As users continue to grouse about Windows Vista nearly two years after its introduction, Microsoft appears relieved to turn its public focus on the next release of its flagship operating system. Pre-beta code (as Microsoft calls it) for Windows 7 is reportedly already in developers' hands, and reviewers are slated to have their first peek on the eve of the Microsoft Professional Developers Conference in Los Angeles during the last week of October. Officially, the OS itself is slated to appear in early 2010--although some industry insiders say it may arrive before the end of 2009.
Last spring, Microsoft's lead Windows spokesperson Chris Flores wrote a blog post saying Windows 7 would refine (but not abandon) the Vista kernel. However, additional details about the new OS have been scant--and Flores and others have basically said this is because they don't want to create expectations that might not be fulfilled. (Remember when Vista was going to include the database-like WinFS file system?) Consequently Microsoft says it will talk only about features that will definitely be in the OS.
The company declined interview requests for this story, pointing to various internal blogs that include Windows 7-related posts--most notably the Engineering Windows 7 blog hosted by senior Windows engineering managers Jon DeVaan and Steven Sinofsky on the Microsoft Software Developers Network. Here's what we've gleaned from the blogs and from assorted published reports:
Performance: Although Windows 7 will be built on the same code base as Windows Vista, a Fundamentals team (one of 25 within the Windows 7 development group) is working to speed up boot time, in part by trying to reduce the number of startup services, and to optimize the OS to take better advantage of technologies such as solid-state drives.
Let's hope those improvements are more effective than those that Vista Service Pack 1 provided. In our WorldBench 6 tests, Vista SP1 generated only a marginal performance improvement over the original version of Vista-and both versions' performance fell far short of Windows XP SP2's.
In one of the few early demonstrations of Windows 7, Bill Gates and Steve Ballmer last spring showed off its use of multitouch technology, similar to that in Microsoft's Surface tabletop computer.

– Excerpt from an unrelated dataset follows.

A lack of deposition by the precursor alone, or a window's upper end, is therefore no sign that it's stable. In the other limit, if its carbon can also become graphite with no barrier, which may be too easy, the precursor alone still stops up to 650 °C in rev-vdW-DF2. Other residues, or fragments that don't reach bare C, can still shut the face, so that is no sign of stability either. Near or below the simulated amounts of O*, DFT's layers rebuild the face or react, so their saturation is unsure, and a real face may go on reacting.", "rev-vdW-DF2": 873.0, "optB88-vdW": 873.0}, {"member": "δ-Ni₂Si(100)", "note": "No temperature can be given in RPBE. With shared crowding, 323 K. Any metal from the precursor by itself grows at this compound face's rates, though it would soon cover the face, so such growth may be false. The precursor's carbon has no sink in the model's main runs, so any that stays shuts the face, and limits the growth by assumption. A lack of deposition by the precursor alone, or a window's upper end, is therefore no sign that it's stable. In the other limit, if its carbon can also become graphite with no barrier, which may be too easy, the precursor alone first goes on depositing at 425 °C in rev-vdW-DF2. Only bare C atoms and chains become graphite, so any other fragments can jam the face, and delay that by over 100 K.", "rev-vdW-DF2": 698.0, "r²SCAN+rVV10": 748.0, "optB88-vdW": 723.0}], "agreement": {"margin": 25.0, "all methods": {"on_each_member's_sign": {"agree": 2, "disagree": 0}, "on_each_pair's_order": {"agree": 1, "disagree": 0}}, "optB88-vdW against rev-vdW-DF2": {"on_each_member's_sign": {"agree": 2, "disagree": 0}, "on_each_pair's_order": {"agree": 1, "disagree": 0}, "mean_difference": 12.5, "mean_absolute_difference_as_percent_of_the_mean_size": 1.6, "mean_absolute_difference_in_changes_between_members_as_percent_of_their_mean_size": 14.3}}}, {"quantity": "the lowest temperature at which one dose of the precursor by itself leaves a C atom a nm² in broken ligands, in K", "methods_and_checks": ["Our own mean-field simulations of thermal ALD on one face of the film, every 25 °C from 50 to 650 °C, with rate constants from plane-wave DFT: rev-vdW-DF2's structures and vibrations, and each functional's single points. Doses are 10 Pa of the precursor for 2 s and 100 Pa of each co-reactant for 10 s. optB88-vdW is close kin to rev-vdW-DF2, and RPBE has no dispersion, which can give a molecule a false barrier to landing. The model has only the film's own surface and buries free carbon only where a quantity says so, so it can miss the decomposition that ends a real window. It assumes that by-products never return, so that an uphill cycle can run, that a dose of Si or B limits itself, and that just one layer of a compound film can react in a cycle, and mixes freely. It also assumes that H and a co-reactant's own species don't crowd the precursor's, though in DFT's layers they do. Many windows rest on that, so a note gives rev-vdW-DF2's value with shared crowding where it differs. Each cycle has its own list of steps, whose choice can change a carbon-bearing precursor's growth hundreds of times, and decide whether there is any. A full layer can jam, since a step's products need their whole size in it, which can give a false lack of growth. Growth can be very sensitive to those sizes: making one residue 7% smaller cut one cycle's a hundredfold, and giving fragments that differ only in H their own sizes, in place of one, moved some onsets by over 200 K, in several functionals alike. Growth counts as the film's where it's near its composition, the precursor doesn't go on depositing with its residues, and no one foreign solid stays favoured, with over one atom a nm² of its foreign elements on the face, through all the doses (in unlimited growth, the precursor's). One usually is after some dose, so a real film may be impure. All four functionals put every checked deposition from a halide, a carbonyl or RuO4 too far uphill, by about half of its enthalpy's mean size, so a lack of growth, or etching, may be false even where they agree. This model missed our pass mark against published processes (70% of each outcome right, and temperatures within 50 K, better than guessing their median and 75% in order). So did an earlier version, whose cases guided its changes. It ran at its own doses, on flat faces, and is fitted to no case, but wasn't built blind to any. Growth counted, self-limited or not, at any temperature that the paper tried, unless one foreign solid stayed favoured. The figures are rev-vdW-DF2's. Its new cases are too few for a pass. Of 6 processes that grew the metal, it grew it in 3, but all of those are just old cases with one more dose. In 6 that grew an oxide or a nitride, it grew no metal, but nothing else either. For 7 precursors, its temperatures of decomposition were a mean 226 K from the published ones (43% of the absolute temperature; +162 K with its sign), or 123 K (24%; +37 K) if their carbon can become graphite, against 85 K for guessing their median. Many of the published ones are only upper bounds, and one is disputed. On the old cases, which are no test of the changes, it grew the metal in 19 of the 24 that did (RPBE in 4, and rev-vdW-DF2 in 1 if every adsorbate crowds every other), and wrongly in 3 of the 11 that didn't. It was off by 78 K (16%; +58 K) in 18 lowest reported temperatures of growth, against 47 K for guessing, and by 267 K (50%; +255 K) in 8 of decomposition, or 126 K (24%; +37 K) with graphite, against 86 K. Temperatures outside 50 to 650 °C count as those ends, and without graphite 9 of the 15 precursors didn't decompose below 650 °C. Most of the processes that grew the metal burn the ligands of Ru, Rh or Ir, and none confirms the model's growth from a chloride, or of a silicide or an aluminide."], "members": [{"member": "NiSi(111)", "note": "None up to 923 K in RPBE. Perhaps lower in rev-vdW-DF2, r²SCAN+rVV10 and optB88-vdW. With shared crowding, 448 K. As the precursor lands, a ligand already lets go of much of its hold on the metal, so its binding includes that, and its first barriers aren't those of the whole molecule. Whether a search finds such a form is partly chance, and can make similar precursors' binding differ by over 2 eV. The precursor's carbon has no sink in the model's main runs, so any that stays shuts the face, and limits the growth by assumption. A lack of deposition by the precursor alone, or a window's upper end, is therefore no sign that it's stable. In the other limit, if its carbon can also become graphite with no barrier, which may be too easy, the precursor alone still stops up to 650 °C in rev-vdW-DF2. Other residues, or fragments that don't reach bare C, can still shut the face, so that is no sign of stability either. Near or below the simulated amounts of O*, DFT's layers rebuild the face or react, so their saturation is unsure, and a real face may go on reacting.", "rev-vdW-DF2": 323.0, "r²SCAN+rVV10": 323.0, "optB88-vdW": 323.0}, {"member": "NiSi₂(111)", "note": "None up to 923 K in RPBE. Perhaps lower in rev-vdW-DF2, r²SCAN+rVV10 and optB88-vdW. With shared crowding, 473 K. Any metal from the precursor by itself grows at this compound face's rates, though it would soon cover the face, so such growth may be false. The precursor's carbon has no sink in the model's main runs, so any that stays shuts the face, and limits the growth by assumption. A lack of deposition by the precursor alone, or a window's upper end, is therefore no sign that it's stable. In the other limit, if its carbon can also become graphite with no barrier, which may be too easy, the precursor alone still stops up to 650 °C in rev-vdW-DF2. Other residues, or fragments that don't reach bare C, can still shut the face, so that is no sign of stability either. Near or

In blog postings, Microsoft engineers have said they're working on improving the taskbar to better support users who tend to open large numbers of windows on their screen (the company's research indicates that nearly half of all users keep as many as six to nine windows open at a time), as well as to provide better ways to manage the windows themselves (including their size and arrangement). Published reports indicate that the ribbon interface that made its debut in core Office 2007 applications may also be a feature of Windows 7.

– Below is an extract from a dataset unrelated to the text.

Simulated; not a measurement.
{"formula": "Ag2GeTe2S", "space_group": "Cmc2_1", "property": "point defect", "of": {"defect": "F on Te's site"}, "method": {"name": "HSE06 supercell at one k-point, with the atoms held where r²SCAN+rVV10 left them after a search in PBEsol, and corrected for its size", "program": "VASP 6.6.1, with our DFT code for the band gap and the permittivities, and pydefect 0.10.1 for the correction"}, "notes": ["Charges from +1 to −1 were calculated, in a supercell of 48 atoms whose images lie 10.0 Å apart. There, at one mean-value k-point, away from Γ, VASP relaxed eleven defect structures with PBEsol, and then, with r²SCAN+rVV10, the best at each charge that the defect held. A relaxation stops, often at its first step in the second functional, once it is predicted to gain under 4 meV more in the first or 8 meV in the second, and that gain is counted. One that runs out of steps may have up to 50 meV left. The size correction (after Kumagai and Oba) uses a static permittivity of 12.4 to 16.2 by axis, from our DFT code's perturbation theory with r²SCAN. That functional gives this crystal a direct gap of only 0.48 eV, so the permittivity is a rough one, from a coarse k-mesh that avoids the points of high symmetry.", "Only the nearest neighbours are listed, so longer bonds may be left out.", "The remaining notes are on the crystal's structure and ground state.", "r²SCAN+rVV10 puts Cu's and Ag's filled d levels too high, so such a compound's gap is typically 0.6 to 1.1 eV too narrow, and can close."], "values": {"host_band_gap_eV": 0.68, "stable_charges": [1, -1], "transition_levels": [{"charges": "+1/-1", "above_valence_band_eV": 0.41, "below_conduction_band_eV": 0.28}]}, "structure": {"cell": {"a": 13.102, "b": 7.352, "c": 6.824}, "sites": [["Ag", "8b", 0.1386, 0.1679, 0], ["Ge", "4a", 0, 0.355, 0.4977], ["Te", "8b", 0.1633, 0.1932, 0.3988], ["S", "4a", 0, 0.3616, 0.8517]], "relaxed_in": "r²SCAN+rVV10", "starting_structure": "a calculated one from the Alexandria database"}, "ground_state": {"method": "r²SCAN+rVV10", "program": "our DFT code", "energy_above_hull_meV_per_atom": 59, "magnetic_order": "none"}, "notes_on_the_results": {"notes": ["VASP then ran HSE06 on three of the defect's structures and on the perfect cell, with the atoms held. Those are the states that were stable in r²SCAN or might become so, and the hybrid hasn't tested any other charge. The valence-band top is the perfect cell's highest level, moved by r²SCAN's step from its k-point to the true top, and the gap of 0.7 eV is HSE06's by our DFT code. These values leave out spin–orbit coupling, which narrows the ground state's gap by 0.03 eV.", "As the Fermi level rises through the gap, the defect's charge goes from +1 to −1. (+1/−1) lies 0.41 eV above the valence-band top and 0.28 eV below the conduction-band bottom. It takes more than one electron at once (negative U), and there the charge 0 lies 0.18 eV higher.", "Counting from the valence-band top, the study from r²SCAN+rVV10's energies, in the same gap, has (+1/−1) at 0.29 eV.", "At a charge of +1, it has 1 Ge at 1.78 Å, where Te had 1 Ge at 2.54 Å and 3 Ag at 2.75 to 2.87 Å (of which 3 Ag are now 3.56 to 3.97 Å away), and lies 0.9 Å off the site. At a charge of −1, it has 1 Ge at 1.91 Å and 2 Ag at 2.47 to 2.57 Å, where Te had 1 Ge at 2.54 Å and 3 Ag at 2.75 to 2.87 Å (of which 1 Ag is now 4.62 Å away), and lies 1.0 Å off the site, and one Ge atom has moved 0.8 Å towards the defect's site."], "on_the_method": {"known_error": "Twenty donors' levels were 0.13 eV from measured ones on average, but the eight deeper than 0.1 eV were 0.3 off and the worst 1.2."}}, "run_times": {"this_property": ["Our DFT code, r²SCAN single point, 2 runs (12 atoms): 17 s (36 k-points) and 28 s (120 k-points) on 4 vCPUs (AMD EPYC).", "Our DFT code, r²SCAN single point with band energies, 2 runs (12 atoms, 72 k-points): 29 s (bands at 22 k-points) and 3.0 min (bands at 86 k-points) on 4 vCPUs (AMD EPYC).", "Our DFT code, HSE06 single point with band energies, 2 runs (12 atoms, 48 k-points): 3.8 min (bands at 4 k-points) and 3.8 min (bands at 5 k-points) on 16 vCPUs (AMD EPYC).", "Our DFT code, HSE06 single point (12 atoms, 48 k-points): 2.4 min on 16 vCPUs (AMD EPYC).", "Our DFT code, r²SCAN single point with band energies (12 atoms, 64 k-points, bands at 4 k-points): 19 s on 4 vCPUs (AMD EPYC).", "Our DFT code, r²SCAN DFPT permittivity and Born charges with their ground state (12 atoms, 36 k-points): 4.6 min on 16 vCPUs (AMD EPYC).", "Our DFT code, r²SCAN DFPT Γ-point phonons with their ground state (12 atoms, 36 k-points): 36 min on 16 vCPUs (AMD EPYC).", "pydefect, finite-size charge corrections, 12 runs: 1 to 2 s each on 4 vCPUs (Intel Xeon), summing to 23 s.", "Its runs, timed or not, include those on the perfect crystal, and the semilocal search for the defect's structures."]}}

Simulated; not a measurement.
{"formula": "YB12", "space_group": "Fm-3m", "property": "dilute substitutional solute", "of": {"solute": "Co"}, "method": {"name": "r²SCAN supercell, relaxed in a fixed cell and corrected for its strain", "program": "dft", "known_error": "In pure non-magnetic metals, plain r²SCAN missed 22 measured heats of solution by 0.13 eV on average and up to 0.5, 32 changes of volume by 0.6 Å³ and up to 3.8, with transition metals' the worst, and 18 bindings with a vacancy by 0.07 eV and up to 0.2, and all three heats at saturation were 0.3 to 0.7 eV too high; no compound was checked."}, "notes": ["One atom of Co took the place of one of Y or B in a supercell of 104 atoms that repeats every 10.6 Å, and the atoms were relaxed in the fixed cell. Each of two unlike sites was calculated."], "structure": {"cell": {"a": 7.491}, "sites": [["Y", "4a", 0, 0, 0], ["B", "48i", 0.5, 0.1689, 0.1689]], "relaxed_in": "r²SCAN", "starting_structure": "a measured one from the Crystallography Open Database"}, "values": {"replaces": "Y", "heat_of_solution_from_its_element_eV": 2.5, "chemical_potential_of_the_replaced_atom_for_that_heat_from_its_element_eV": -3.45, "heat_of_solution_at_saturation_eV": 3.06, "change_of_volume_Å3_per_solute_atom": -2.7, "solute_moment_μB": 1.6}, "ground_state": {"method": "r²SCAN", "program": "dft", "energy_above_hull_meV_per_atom": 0, "magnetic_order": "none"}, "notes_on_the_results": {"notes": ["Its heat of solution on Y is 2.50 eV, counted from ferromagnetic fcc Co (space group Fm-3m, lower in r²SCAN than its usual form). That is for the growth of the host that favours the solute most, with a chemical potential, counted from the element at 0 K, of −3.45 eV for Y, in equilibrium with elemental B. The heat would be 2.78 eV on B, in the growth that favours each. So those differences needn't be site preferences. The Co prefers the site of Y to that of B by 0.30 eV where the host is grown poorest in Y, and the site of Y to that of B by 0.07 eV where it is poorest in B. At saturation the heat on Y is 3.06 eV, with chemical potentials, counted from the elements at 0 K, of −0.56 eV for Co and −3.45 eV for Y, in equilibrium with elemental B and solid Y₂CoB₁₀ from Alexandria. That heat depends on how stable solid Y₂CoB₁₀ really is, for which only a predicted structure was used. The higher the heat at saturation, the less dissolves. r²SCAN puts the magnetic metal Co too low in energy beside many of its compounds, so a heat that is counted from it may be some tenths of an eV too high, above all where the solute loses its moment.", "With the Co on Y, relaxing moves the nearest atoms: 24 B by between 0.16 Å inwards and 0.13 Å outwards. The Co ends 0.89 Å off the site, and as nearest neighbours has 6 B at 2.08 to 2.27 Å. By the cell's stress and the host's bulk modulus, each atom of Co would shrink the crystal by 2.7 Å³, or 34% of a mean atom's volume. The Co has a moment of 1.61 μB. A real solute's may fluctuate or be screened, which this calculation can't show, and its size and heat depend on it. The cell has a net moment of 1.65 μB, along the solute's.", "On B the Co would change the volume by +5.1 Å³, has next to no moment, and has 5 B at 1.90 to 2.03 Å.", "No site between the atoms was calculated. Each cell was relaxed again after the Co had been pushed 0.3 Å off its place, so that no symmetry could hold it. That lowered the cell's energy by 0.58 eV for the lone Co on Y and 0.27 eV for the lone Co on B, and the results above are for those forms. A lower form may still have been missed. Zero-point motion and the entropy of vibrations are left out."]}, "run_times": {"this_property": ["Choice of a supercell: 2 s on 16 vCPUs (Intel Xeon).", "r²SCAN single point, 3 runs (13 atoms, 12×12×12 k-mesh): 9 s each on 4 vCPUs (AMD EPYC), summing to 27 s.", "r²SCAN single point, 8 runs (104 atoms): from 18 s (3×3×3 k-mesh, spin-polarised) to 5.5 min (6×6×6 k-mesh, spin-polarised) on 16 vCPUs (AMD EPYC), summing to 16 min.", "r²SCAN relaxation in a fixed cell, 13 runs (104 atoms, 3×3×3 k-mesh): from 14 s (4 steps) to 4.3 min (spin-polarised, 12 steps) on 16 vCPUs (AMD EPYC), summing to 18 min.", "Together these used 9.1 vCPU-hours.", "Its runs, timed or not, include those on the perfect crystal, but not any shared ones behind its elements' energies and its competing phases."]}}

One Engineering Windows 7 blog post says that developers are looking into ways to customize notifications (the balloons that pop up on your taskbar to inform you about software and hardware updates), since many people find them intrusive. The same post suggests that Microsoft wants to better expose Windows Media features (its research shows that only 10 percent of users actually enable the Windows Media Toolbar). But the post stresses that users should be in control, because one person's useful toolbar is another's desktop clutter.
Applications: Microsoft officials have said that many of the traditional Windows accessories and applications that were bundled in Vista (including the Windows Mail e-mail client and image and video editors) will not be included in a standard Windows 7 installation. Instead, you will have the option of downloading Web-based Windows Live apps (as described on the third page of this story).